**Text shown:**
"""

According to a new bill, all temporary workers must have equal treatment so that the rights to the same pay and working conditions as permanent staff.
So far the legal position of temporary workers has not been governed separately in Danish law. The general legislation applicable to wage earners also covers temporary workers. However, the courts have held that the Danish Salaried Employees Act does not apply to temporary workers. The bill is thus the first separate codification of temporary workers' employment conditions in Denmark. The bill is based on EU's Temporary Agency Work Directive.
Applies only to temporary agency workers
The new rules are to apply only to temporary workers who have agreements with agencies to work for user companies. Temporary work is in particular characterised by a tripartite arrangement involving the temporary employment agency, the user company and the temporary worker. Both the agency and the user company exercise employer powers over the temporary worker. Consequently, the Act is not to apply to temporary vacancies during maternity leave and similar positions where the temporary worker is employed directly by a company.
The principle of equal treatment is central
The main purpose of the bill is to secure temporary agency workers certain working conditions and employment terms. Also, the temporary employment agencies are to be recognized as the temporary workers' employers. The principle of equal treatment is the fundamental right in the Temporary Agency Work Directive.

"""

**Explore the material:**
1: According to the text on the Danish temporary workers bill, which EU directive is the bill based on?
2: List the three parties that make up the tripartite arrangement described in the text on the Danish temporary workers bill.

**Record set:**
"""

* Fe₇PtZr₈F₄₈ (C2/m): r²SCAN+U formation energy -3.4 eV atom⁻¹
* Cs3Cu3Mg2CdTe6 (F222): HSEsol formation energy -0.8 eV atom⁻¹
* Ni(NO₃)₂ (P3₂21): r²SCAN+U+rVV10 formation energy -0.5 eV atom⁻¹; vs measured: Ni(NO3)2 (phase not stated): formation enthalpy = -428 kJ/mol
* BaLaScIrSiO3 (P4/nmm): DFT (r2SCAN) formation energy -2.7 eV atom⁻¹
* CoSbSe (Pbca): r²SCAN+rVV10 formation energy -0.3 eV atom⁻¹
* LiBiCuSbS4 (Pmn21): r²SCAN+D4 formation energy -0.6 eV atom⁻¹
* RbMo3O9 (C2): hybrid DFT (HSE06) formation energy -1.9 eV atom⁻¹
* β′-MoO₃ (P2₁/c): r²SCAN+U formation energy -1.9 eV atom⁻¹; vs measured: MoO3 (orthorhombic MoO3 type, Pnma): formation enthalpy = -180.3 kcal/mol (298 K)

"""

**Answer list:**
1: The Temporary Agency Work Directive.

2:
- The temporary employment agency
- The user company
- The temporary worker